The Global Brand Simplicity Index, which surveyed more than 1,000 U.S. consumers, found that less than 36% of consumers considered global and national banks to be the simplest type of bank. The majority of consumers, however, said they prefer credit unions and local banks.
U.S. consumers said they’re willing to spend $3.3 billion for simpler banking experiences – money that they would pay to smaller institutions for the accessibility, safety and trust that they’re not finding at global and national banks, according to the survey released Tuesday by Siegel+Gale, a New York-based global strategic branding firm.
The survey also found that consumers want personalized service from their financial institution. For simpler insurance products, services and experiences, U.S. consumers said they would pay upwards of $5.4 billion more than they already do.
U.S. consumers have again signaled a trend in the insurance and retail banking industries, describing them as too complex for the third year in a row, the survey reports.

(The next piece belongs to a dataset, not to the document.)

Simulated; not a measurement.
{"formula": "Rb2TiIBr5", "space_group": "I4mm", "property": "band gap", "method": {"name": "HSE06, without phonons or spin–orbit coupling, but for the values that name the coupling", "program": "dft", "known_error": "We have no test on such crystals, and in our tests on other compounds of early transition metals HSE06 was usually wider than the measured gap, mostly an edge of absorption, by 0.4 to 1.0 eV."}, "notes": ["The change that spin–orbit coupling makes to the gap is from HSE06 made self-consistent with it.", "Coordinates of k are in the reciprocal axes of the conventional cell."], "structure": {"cell": {"a": 7.431, "c": 10.72}, "sites": [["Rb", "4b", 0, 0.5, 0], ["Ti", "2a", 0, 0, 0.2444], ["I", "2a", 0, 0, 0.5048], ["Br", "2a", 0, 0, 0.0104], ["Br", "8c", 0.2382, 0.2382, 0.2516]], "relaxed_in": "r²SCAN+rVV10", "starting_structure": "a calculated one from the Alexandria database"}, "values": {"band_gap_eV": 2.13, "gap_type": "indirect, but nearly direct", "valence_top_at": "Γ", "conduction_bottom_at": "zone-boundary point k = (0.5, 0.5, 0)", "least_direct_gap_eV": 2.16, "least_direct_gap_at": "Γ", "band_gap_with_spin_orbit_eV": 1.9, "least_direct_gap_with_spin_orbit_eV": 1.92}, "ground_state": {"method": "r²SCAN+rVV10", "program": "dft", "energy_above_hull_meV_per_atom": 6, "band_gap_eV": 1.3, "band_gap_with_spin_orbit_eV": 1.09, "magnetic_order": "none"}, "run_times": {"this_property": ["HSE06 single point with band energies (9 atoms, 75 k-points, bands at 5 k-points): 37 s on 16 vCPUs (Intel Xeon).", "HSE06 single point (9 atoms, 16 k-points): 6 s on 16 vCPUs (Intel Xeon).", "HSE06+SOC single point (9 atoms, 16 k-points): 31 s on 16 vCPUs (Intel Xeon).", "Together these used 20 vCPU-minutes."]}}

Insurance ranked the lowest of 25 industries with general insurance and health insurance coming in at #24 and #25 respectively, while banking made a better showing at #13.
Among specific U.S. bank brands, US Bank took the #1 spot of the five banks included in the 2012 U.S. Simplicity Index, moving up 33 spots from the 2011 survey and ranking 21 spots ahead of the next bank brand on the list — last year’s winner in the industry, Chase.
Though Citibank moved up nine spots from the 2011 Index, it was still ranked in the bottom 25 brands at #107, along with Wells Fargo (#108) and Bank of America (#109), which dropped four and eight spots respectively in the ranking, according to the index.